I think, in our marriage at least, each year tends to have some kind of theme. Our first year of marriage (2012) was one of the best years of my life, and I think the theme was “bliss.” That should seem obvious, right? I mean, we were newlyweds! Of course it was all blissful! But it was more than just that – everything in our lives seemed to be going our way. We had good jobs, and made pretty decent money, our families were healthy, we went on a couple trips. In a nutshell, life was good.

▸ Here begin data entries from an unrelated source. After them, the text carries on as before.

Relaxed structures from a DFT study of these cases:
- an O vacancy with 2 N in place of 2 O beside it near the interface of amorphous Al2O3 on amorphous InGa3Zn2O8
- an O vacancy near the interface of amorphous Al2O3 on amorphous InGa3Zn2O8

They can include metastable forms and reference structures, such as a clean host or a free molecule. Learned potentials proposed many of the starting structures, and made any amorphous part.

A periodic cell (Al52Ga30In10N2O155Zn20, charge +2), relaxed in HSE06:
269
Lattice="11 0 0 0 11 0 0 0 25.3497" pbc="T T T"
Ga 8.389 3.905 0.198
O 7.87 9.379 0.221
O 0.292 9.915 0.276
In 2.552 3.888 0.376
Zn 3.627 0.681 0.648
Zn 7.463 0.306 0.662
O 5.65 7.178 0.714
Ga 5.559 5.224 0.928
Ga 9.588 9.104 0.914
Ga 3.447 7.312 0.956
O 3.702 5.453 1.109
O 8.952 5.467 1.134
O 5.803 3.179 1.184
In 10.975 6.193 1.202
O 1.525 7.713 1.171
O 8.996 2.842 1.599
Zn 10.936 2.904 1.617
O 0.362 1.018 1.723
O 2.978 2.3 1.658
O 3.273 10.151 1.752
Zn 1.443 9.665 1.884
O 6.254 0.345 2.196
O 8.962 10.535 2.178
O 0.732 4.495 2.325
O 9.856 7.798 2.298
Ga 6.002 2.092 2.607
Zn 8.297 6.422 2.72
O 3.926 7.804 2.72
O 5.973 5.476 2.778
Ga 10.298 0.406 3.084
O 7.233 7.988 3.118
Zn 8.618 3.685 3.23
Ga 5.601 7.256 3.274
Ga 2.761 2.005 3.43
Ga 3.829 9.915 3.456
In 7.262 9.992 3.459
O 0.335 9.829 3.571
O 4.596 2.534 3.839
O 7.238 2.444 3.936
Zn 4.694 4.581 3.863
O 0.864 6.72 3.914
Ga 10.64 8.087 3.954
Ga 1.191 4.814 4.07
O 2.817 0.364 4.167
Zn 2.733 7.124 4.177
O 9.957 1.745 4.333
O 8.652 5.235 4.28
O 5.386 9.771 4.408
O 1.697 2.944 4.564
O 3.036 5.213 4.666
O 2.897 8.888 4.941
O 5.143 7.173 5.113
Zn 1.534 10.291 5.088
O 8.44 10.641 5.096
Ga 8.229 1.498 5.196
Ga 5.354 2.461 5.554
O 5.791 4.25 5.615
O 9.949 8.024 5.633
O 0.434 4.659 5.814
Zn 10.615 2.882 5.864
Ga 4.536 8.773 5.888
In 7.696 4.973 6.118
O 6.551 1.232 6.19
Zn 4.672 5.863 6.402
O 8.676 2.827 6.497
In 2.336 3.852 6.495
Zn 10.621 6.298 6.542
O 3.903 2.393 6.716
O 0.506 10.278 6.693
In 8.958 9.496 6.763
O 4.375 10.357 6.944
O 6.958 9.188 7.306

Then, 2013 started, and for the first 5 or 6 days of the year, every single day we found out about someone dying. TJ’s childhood dog died and then his uncle passed away a few days later, followed by a few friends of friends who also passed on. It wasn’t a great way to start off the year, and as 2013 went on, we just kind of felt like we were always waiting for the other shoe to drop. Then, in November, TJ lost his job, which was a huge shock, and he started up his own company. That ended up working out for the best, but for the first few days, we had no idea what was going to happen. I think the theme for our second year of marriage was “uncertainty” – not in our love for each other (never that), but just uncertainty in what would happen next.

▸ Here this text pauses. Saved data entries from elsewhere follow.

Relaxed surfaces of Sr3La3Sc3SiGe2O18 (P3)

Miller indices refer to the conventional cell with roughly a = 5.5 Å, c = 13.4 Å. A slab's termination, or an adsorbate's site, needn't be the most stable one. Unless it was free, the lattice is the bulk crystal's, which may come from another functional.

A (01-11) slab (6 Ge, 9 La, 54 O, 9 Sc, 3 Si and 9 Sr atoms), relaxed in r2SCAN with the first 34 atoms held:
90
Lattice="5.5385 0 0 -2.7693 14.2837 0 0 0 29.0522" pbc="T T F"
Ge 0 4.273 12.028
O 1.433 5.493 12.196
O 3.061 12.707 12.338
La 0 12.667 12.43
O 4.33 5.623 12.563
Sc 2.769 6.949 12.771
O 1.151 8.26 12.993
Sr 0 1.071 13.169
O 2.534 1.061 13.253
O -1.398 8.404 13.396
Si 0 9.552 13.541
O 1.374 10.716 13.727
O 0.305 3.762 13.826
La 2.769 3.74 13.915
O -1.178 10.83 14.047
Sc 2.769 12.145 14.314
O 1.175 13.464 14.463
Sr 0 6.419 14.658
O 2.545 6.401 14.742
O -1.467 13.634 14.939
Ge 2.769 0.555 15.051
O 4.206 1.76 15.214
O 0.247 9.073 15.273
La 2.769 9.028 15.425
O 1.567 1.897 15.597
Sc 0 3.203 15.804
O 3.935 4.517 15.945
Sr 0 11.676 16.178
O 2.573 11.642 16.324
O 1.299 4.694 16.442
Ge 2.769 5.883 16.546
O -1.336 7.104 16.714
O 3.061 0.034 16.856
La 2.769 14.277 16.948
O 0.32 3.788 7.789
O 0.395 11.42 7.872
La 2.599 11.226 8.166
Sc -0.038 5.591 8.34
O 3.878 6.761 8.556
O 2.6 13.689 8.661
Sr 0.049 13.736 8.808
O 1.462 6.742 9.006
O -1.61 9.224 9.035
Si 2.788 7.897 9.233
O 3.163 2.139 9.299
La -0.073 2.19 9.283
O 1.541 9.148 9.39
Sc -0.059 10.475 9.634
O -1.494 11.912 10.009
Sr 2.717 4.707 10.095
O -0.292 4.888 10.208
O 1.412 11.905 10.358
Ge 2.779 13.256 10.533
O 1.372 0.212 10.71
O 3.055 7.597 10.865
La 0.011 7.447 10.993
O 4.215 0.15 11.08
Sc 2.758 1.618 11.247
O 1.172 2.973 11.36
Sr 2.764 10.111 11.699
O -0.192 9.985 11.751
O 4.084 3.086 11.9
O 1.581 7.236 17.08
Sc -0.001 8.559 17.259
O -1.58 9.893 17.482
O -0.24 2.608 17.701
Sr 2.755 2.643 17.774
O 1.391 9.972 17.863
Si 2.768 11.168 18.054
O -1.446 12.415 18.207
O 3.047 5.378 18.394
La 0.014 5.32 18.464
O 1.571 12.427 18.512
Sc 0.05 13.804 18.98
O 1.245 0.869 19.114
O -0.302 7.906 19.169
Sr 2.714 8.096 19.222
Ge -0.019 2.232 19.453
O 4.299 0.864 19.56
O 1.337 3.478 19.726
O 3.013 10.667 19.748
La -0.055 10.649 19.902
O 4.32 3.534 19.986
Sc 2.82 4.812 20.327
O 1.259 6.234 20.492
Sr 2.855 13.124 20.521
O -0.175 12.753 20.698
Ge -0.066 7.346 20.886
O 4.024 6.38 21.009
O 0.283 8.874 21.576

A (01-11) slab (6 Ge, 9 La, 54 O, 9 Sc, 3 Si and 9 Sr atoms), relaxed in r2SCAN with the first 34 atoms held:
90
Lattice="5.5385 0 0 -2.7693 14.2837 0 0 0 29.0757" pbc="T T F"
Sr 2.769 10.065 12.074
O -0.196 10.031 12.22
O 4.068 3.083 12.338
Ge 0 4.273 12.442
O 1.433 5.493 12.61
La 0 12.667 12.844
O 3.061 12.707 12.752
O 4.33 5.623 12.976
Sc 2.769 6.949 13.185
O 1.151 8.26 13.407
Sr 0 1.071 13.583
O 2.534 1.061 13.667
O -1.398 8.404 13.81
Si 0 9.552 13.955
O 1.374 10.716 14.141
O 0.305 3.762 14.24
La 2.769 3.74 14.329
O -1.178 10.83 14.461
Sc 2.769 12.145 14.728
O 1.175 13.464 14.877
Sr 0 6.419 15.071
O 2.545 6.401 15.156
O -1.467 13.634 15.353
Ge 2.769 0.555 15.465
O 4.206 1.76 15.628
O 0.247 9.073 15.687
La 2.769 9.028 15.839
O 1.567 1.897 16.011
Sc 0 3.203 16.218
O 3.935 4.517 16.359
Sr 0 11.676 16.592
O 2.573 11.642 16.738
O 1.299 4.694 16.856
Ge 2.769 5.883 16.96
O 2.048 1.437 7.554
O 4.295 3.754 7.951
Ge 2.796 2.867 8.145
O 0.389 11.386 8.29
O 1.458 3.931 8.612
La 2.577 11.204 8.573
Sc -0.07 5.418 8.733
Sr -0.025 13.757 9.002
O 3.957 6.745 9.054
O 2.547 13.711 9.098
O 1.445 6.765 9.364
O -1.63 9.219 9.464
Si 2.781 7.875 9.639
La 0.118 2.012 9.656
O 3.261 2.174 9.778
O 1.527 9.158 9.847
Sc -0.066 10.498 10.071
O -1.527 11.912 10.4
Sr 2.754 4.834 10.595
O -0.259 4.858 10.612
O 1.391 11.914 10.797
Ge 2.76 13.243 10.941
O 1.39 0.232 11.051
La 0.021 7.445 11.338
O 3.027 7.569 11.275
O 4.264 0.204 11.507
Sc 2.788 1.601 11.726
O 1.155 2.927 11.756
O 4.151 7.141 17.075
O 3.043 0.071 17.318
La 2.775 14.238 17.404
O 1.558 7.198 17.56
Sc -0.035 8.521 17.717
O -1.586 9.918 17.913
Sr 2.782 2.666 18.024
O -0.277 2.46 18.095
O 1.38 9.986 18.23
Si 2.731 11.147 18.452
O -1.444 12.365 18.663
O 3.201 5.321 18.79
O 1.553 12.428 18.915
La 0.168 5.567 19.108
Sc 0.042 13.848 19.443
O 1.169 0.769 19.602
O -0.299 8.036 19.662
Sr 2.708 8.056 19.651
Ge -0.035 2.2 19.852
O 1.423 3.349 19.993
O 4.237 0.877 20.063
La -0.142 10.672 20.083
O 2.937 10.639 20.179
O 4.519 3.556 20.571
Sc 2.765 4.561 20.639
O 1.661 6.121 20.861
Sr 2.82 13.099 20.945
O -0.171 12.693 21.119

A (10-10) slab (6 Ge, 9 La, 54 O, 9 Sc, 3 Si and 9 Sr atoms), relaxed in r2SCAN with the first 33 atoms held:
90
Lattice="5.5385 0 0 0 13.4543 0 0 0 29.6967" pbc="T T F"
O 1.166 1.171 12.284
O 4.143 7.755 12.276
O 1.592 7.755 12.616
O 4.068 1.171 12.811
O 3.016 5.688 13.181
Ge 0 2.256 13.309
La 0 5.594 13.309
Sc 0 8.904 13.309
Sr 0 12.312 13.309
O 2.534 12.274 13.384
O 1.433 3.349 13.877
O 3.944 10.096 13.892
O 4.33 3.349 14.266
O 1.302 10.096 14.398
O 0.305 1.171 14.831
La 2.769 1.121 14.908
Sc 2.769 4.527 14.908
Sr 2.769 7.836 14.908
Ge 2.769 11.194 14.908
O 5.342 7.755 15.033
O 4.206 12.274 15.466
O 1.151 5.688 15.557
O 1.567 12.274 15.873
O 4.141 5.688 15.985
O 3.061 10.096 16.433
Sr 0 3.395 16.506
Si 0 6.72 16.506
La 0 10.028 16.506
Sc 0 13.434 16.506
O 2.545 3.349 16.58
O 3.935 1.171 17.08
O 1.374 7.755 17.073
O 4.361 7.755 17.413
O 2.259 1.166 7.545
O 3.109 7.57 7.45
La 2.668 5.733 8.495
Sr 2.769 12.429 8.457
Sc 2.737 9.007 8.622
Ge 2.766 2.287 8.708
O 0.418 5.901 8.662
O 5.27 12.582 8.745
O 4.055 3.468 8.77
O 1.24 10.225 9.017
O 1.412 3.153 9.464
O 4.115 10.119 9.496
Sc 5.484 4.553 10.01
Ge 0.012 11.24 9.997
La 0.074 0.996 10.087
O 3.203 1.184 10.08
Sr 5.505 7.839 10.148
O 2.543 7.802 10.226
O 1.463 12.325 10.667
O 3.89 5.701 10.756
O 4.303 12.188 11.141
O 1.368 5.655 11.243
O 0.325 10.088 11.579
Si 2.753 6.707 11.727
La 2.766 10.089 11.709
Sc 2.801 13.426 11.749
Sr 2.74 3.434 11.758
O 5.28 3.363 11.776
O 1.327 1.168 17.647
La 2.746 5.504 18.008
O 0.27 5.683 17.995
Sc 2.749 8.919 18.03
Ge 2.81 2.241 18.134
Sr 2.777 12.31 18.095
O 5.292 12.239 18.261
O 4.162 3.455 18.591
O 1.179 10.096 18.628
O 1.59 3.312 19.172
O 4.039 10.029 19.238
O 3.208 1.085 19.62
O 2.451 7.709 19.682
Sr 5.489 7.83 19.663
Ge 0.004 11.135 19.812
La 0.176 1.192 19.928
Sc 5.496 4.46 19.866
O 1.518 12.181 20.335
O 3.942 5.766 20.406
O 4.374 12.112 20.908
O 1.41 5.685 20.951
Si 2.696 6.681 20.964
O 5.083 3.056 21.143
O 0.439 9.846 21.107
La 2.694 9.883 21.227
Sc 2.808 13.367 21.187
Sr 2.684 3.364 21.462
O 1.676 1.249 21.905
O 3.012 7.71 22.141

A (11-20) slab (8 Ge, 12 La, 72 O, 12 Sc, 4 Si and 12 Sr atoms), relaxed in r2SCAN with the first 48 atoms held:
120
Lattice="9.593 0 0 0 13.4543 0 0 0 26.7146" pbc="T T F"
O 3.122 12.274 11.75
O 9.519 3.349 11.76
O 6.27 7.755 11.788
La 1.599 1.121 11.985
Ge 7.994 2.256 11.985
Sr 4.796 3.395 11.985
Sc 1.599 4.527 11.985
La 7.994 5.594 11.985
Si 4.796 6.72 11.985
Sr 1.599 7.836 11.985
Sc 7.994 8.904 11.985
La 4.796 10.028 11.985
Ge 1.599 11.194 11.985
Sr 7.994 12.312 11.985
Sc 4.796 13.434 11.985
O 3.325 5.688 12.232
O 6.472 1.171 12.289
O 0.074 10.096 12.277
O 5.746 5.688 13.135
O 9.019 1.171 13.15
O 2.614 10.096 13.159
O 3.695 1.171 13.283
O 6.905 10.096 13.287
O 7.426 3.349 13.418
O 0.522 5.688 13.356
O 4.23 7.755 13.359
O 1.041 12.274 13.421
O 2.241 3.349 13.545
O 8.686 7.755 13.576
O 5.43 12.274 13.552
O 4.723 3.349 14.529
O 7.919 12.274 14.519
O 1.473 7.755 14.557
La 6.395 1.121 14.754
Ge 3.198 2.256 14.754
Sr 0 3.395 14.754
Sc 6.395 4.527 14.754
La 3.198 5.594 14.754
Si 0 6.72 14.754
Sr 6.395 7.836 14.754
Sc 3.198 8.904 14.754
La 0 10.028 14.754
Ge 6.395 11.194 14.754
Sr 3.198 12.312 14.754
Sc 0 13.434 14.754
O 8.122 5.688 15.001
O 4.87 10.096 15.046
O 1.675 1.171 15.059
O 7.428 2.88 8.17
O 2.312 3.514 8.196
O 4.218 7.298 8.181
O 1.044 11.774 8.171
O 5.507 12.474 8.197
O 8.785 7.869 8.298
O 7.945 12.205 9.041
La 6.438 1.066 9.096
O 4.749 3.298 9.069
La 0.042 9.966 9.105
Sr 0.034 3.328 9.167
Sc 6.544 4.297 9.189
La 3.226 5.53 9.159
O 1.492 7.686 9.153
Sr 6.434 7.769 9.178
Sc 3.317 8.697 9.219
Sr 3.235 12.26 9.163
Sc 0.139 13.199 9.17
O 1.715 1.118 9.314
Ge 3.129 2.374 9.309
O 4.901 10.07 9.313
Ge 6.322 11.322 9.305
O 8.168 5.653 9.358
Si 9.521 6.851 9.408
O 4.188 1.047 10.178
O 0.913 5.568 10.198
O 7.376 9.968 10.181
O 8.527 1.178 10.449
O 5.338 5.697 10.546
O 2.144 10.109 10.467
O 2.608 3.173 10.847
O 9.025 7.602 10.832
O 7.04 3.425 10.877
O 3.898 7.83 10.903
O 5.824 12.102 10.852
O 0.641 12.367 10.881
O 4.241 1.12 15.836
O 0.969 5.646 15.817
O 7.431 10.06 15.839
O 8.487 1.288 15.88
O 5.308 5.81 15.896
O 2.11 10.214 15.888
O 9.023 7.756 16.175
O 2.618 3.344 16.255
O 5.822 12.27 16.273
O 7.048 3.482 16.537
O 3.9 7.876 16.526
O 0.644 12.403 16.544
Si 4.877 6.592 17.333
Ge 8.073 2.125 17.438
O 9.494 3.381 17.435
O 6.222 7.813 17.386
Ge 1.673 11.07 17.434
O 3.088 12.334 17.434
La 1.567 1.179 17.533
Sc 1.494 4.762 17.523
La 7.951 5.676 17.504
Sc 7.87 9.155 17.546
La 4.768 10.106 17.526
Sc 4.685 0.237 17.564
O 3.33 5.768 17.618
Sr 1.586 7.919 17.642
O 6.461 1.257 17.741
Sr 4.769 3.464 17.691
O 0.065 10.164 17.716
Sr 7.972 12.379 17.7
O 5.732 5.635 18.415
O 9.017 1.053 18.527
O 3.552 1.502 18.543
O 0.355 6.002 18.528
O 2.622 10.011 18.529
O 6.76 10.411 18.543

A (01-13) slab (8 Ge, 12 La, 72 O, 12 Sc, 4 Si and 12 Sr atoms), relaxed in r2SCAN with the first 43 atoms held:
120
Lattice="5.5385 0 0 -2.7693 19.6996 0 0 0 28.7274" pbc="T T F"
O 2.545 9.348 12.079
O 1.302 19.37 12.211
Sc 0 17.759 12.339
O 0.305 6.583 12.475
O -1.395 16.221 12.473
La 2.769 6.605 12.564
O 1.592 16.469 12.705
Si 2.769 15.101 12.842
O -1.619 13.702 12.947
Sr 0 3.891 13.125
O 2.534 3.92 13.204
O 1.372 14.014 13.24
Sc 0 12.435 13.351
O -1.336 10.877 13.508
O 0.292 1.156 13.601
La 2.769 1.163 13.702
O 1.561 11.161 13.774
Ge 2.769 9.716 13.919
O 3.935 8.226 14.011
Sr 2.769 18.198 14.211
O 1.299 8.611 14.372
O -0.196 18.235 14.356
Sc 0 6.994 14.489
O 4.206 5.441 14.626
O 3.016 15.47 14.601
La 0 15.499 14.756
O 1.567 5.738 14.904
Ge 2.769 4.295 15.034
O 3.944 2.804 15.142
Sr 2.769 12.829 15.271
O -0.224 12.852 15.354
O 1.302 3.174 15.487
Sc 0 1.563 15.615
O 4.143 0.025 15.749
La 0 10.108 15.84
O 3.074 10.087 15.751
O 1.592 0.273 15.981
Si 0 18.604 16.117
O 1.151 17.205 16.223
Sr 2.769 7.395 16.401
O -0.235 7.424 16.48
O -1.398 17.518 16.515
Sc 2.769 15.939 16.627
O 0.293 1.642 7.525
Sc 2.726 19.49 7.912
O 1.167 18.262 7.955
O 3.156 8.225 8.127
La -0.187 8.363 8.438
O -1.35 18.294 8.479
Ge 0.039 17.006 8.626
O 1.362 15.707 8.713
O -0.2 5.915 8.751
Sr 2.786 5.79 8.878
O -1.309 15.769 8.924
Sc 2.734 14.256 9.053
La -0.091 2.993 9.208
O 3.143 3.176 9.177
O 1.332 12.773 9.379
O 1.071 10.282 9.482
O -1.223 12.853 9.526
Sr 2.718 0.344 9.847
Si 0.029 11.674 9.78
O 5.232 0.352 9.864
O -1.301 10.438 9.904
Sc 2.707 9.024 9.951
O 1.367 7.463 10.243
La 2.793 17.278 10.356
O 0.302 17.427 10.38
Ge -0.005 6.179 10.634
O 4.263 7.635 10.558
O 1.225 4.791 10.735
Sr 0.017 14.678 10.837
O 2.613 14.722 11.043
Sc 2.761 3.462 11.143
O 4.081 5.101 11.122
O 1.388 1.926 11.288
O 0.252 11.873 11.432
La 2.804 11.992 11.424
O 4.301 2.19 11.643
Ge -0.02 0.771 11.735
O -1.592 19.015 11.85
Sr -0.021 9.275 12.025
O 1.43 14.386 16.833
O 3.062 4.595 16.935
La 0.004 4.726 16.929
O -1.229 14.665 17.107
Ge -0.009 13.229 17.223
O 1.163 11.714 17.279
Sr 2.763 2.017 17.496
O -0.196 2.095 17.539
O -1.436 12.075 17.623
Sc 2.775 10.554 17.809
O 0.235 18.949 17.929
O 1.387 8.991 17.988
La 2.794 19.049 18.018
Ge -0.02 7.771 18.344
O -1.287 9.165 18.265
O 1.27 6.34 18.416
Sr -0.026 16.339 18.555
O 2.488 16.429 18.577
O 4.154 6.511 18.699
Sc 2.801 4.873 19.054
O 0.297 13.527 19.084
Si -0.019 2.29 19.192
O 1.231 3.551 19.153
La 2.667 13.589 19.168
O 1.243 1.065 19.409
O 4.383 3.613 19.429
Sr 0.046 10.96 19.539
O 4.32 1.101 19.633
O 2.55 11.224 19.763
Sc 0.052 19.461 19.889
La 2.661 7.986 20.011
O -1.452 17.965 20.034
O 0.241 8.067 20.223
Ge 2.724 16.873 20.321
O 1.314 17.897 20.469
Sr 0.067 5.506 20.607
O 2.58 5.897 20.828
O 2.975 15.278 20.913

Then 2014 started, and we kept saying, “hey, it’s gotta be better than 2013, right?” HA. At first it was better – TJ’s company started to stabilize and was doing well, and we spent our 2nd anniversary celebrating in Chicago. Then, in May, almost 6 months to the day after TJ lost his job, I got laid off. Again, this was a huge shock – I didn’t see it coming at all, and it felt very scary to know that in a matter of months, we had gone from having two reliable incomes down to one slightly unpredictable one. Fast forward three months later, and we were in the middle of a health scare for my dad (thankfully, he ended up being ok). It was just a lot to deal with all at once, but we kept on trucking. It wasn’t without its stress, but we were starting to feel ok about things toward the end of the year. Then on Christmas Eve, our house flooded, and I think we just kind of felt like we couldn’t deal with much more. I mean, we are homebodies in every sense of the word, and all of the sudden, through no fault of our own, we couldn’t even go home anymore. It was hard, grappling with everything that comes with a house flood, especially after a year of other hardships. And to top it all off, in the middle of moving into our temporary apartment, one of our cats (Owen) started having some intestinal health issues that were stressing him and us out (luckily, after a couple trips to the vet and a prednisone prescription, he’s doing so much better!)

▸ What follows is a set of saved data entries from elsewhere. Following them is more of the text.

Mo -3.146 5.49 9.511
Mo -0.002 5.46 9.504
Mo 3.148 5.468 9.534
Mo 12.599 5.454 9.542
Mo -4.724 8.189 9.541
Mo -1.576 8.196 9.533
Mo 1.579 8.192 9.544
Mo -6.291 10.904 9.538
Mo -3.145 10.913 9.54
Mo 0.002 10.916 9.546
Mo 9.453 10.891 9.541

But you know what, throughout every single ordeal, we never turned on each other. We always figured out a way to get through it together. We celebrated the little victories together, and voiced our concerns about the hard times to each other. We found things to laugh at, when nothing seemed funny, and we supported each other when one of us felt like we couldn’t handle one more thing. The theme for our 3rd year of marriage was “just keep going, together.” Our marriage isn’t perfect (whose is?), but it’s strong, and I’m fiercely proud of it.
I’m not sure what the theme for our 4th year of marriage will be, and I’m not naive enough to think that 2014 will be the hardest time of our lives. There are many joyous and heartbreaking situations that we can’t even imagine still ahead of us, but we know, without a doubt, that we can make it through anything, as long as we have each other.
What have you learned from marriage?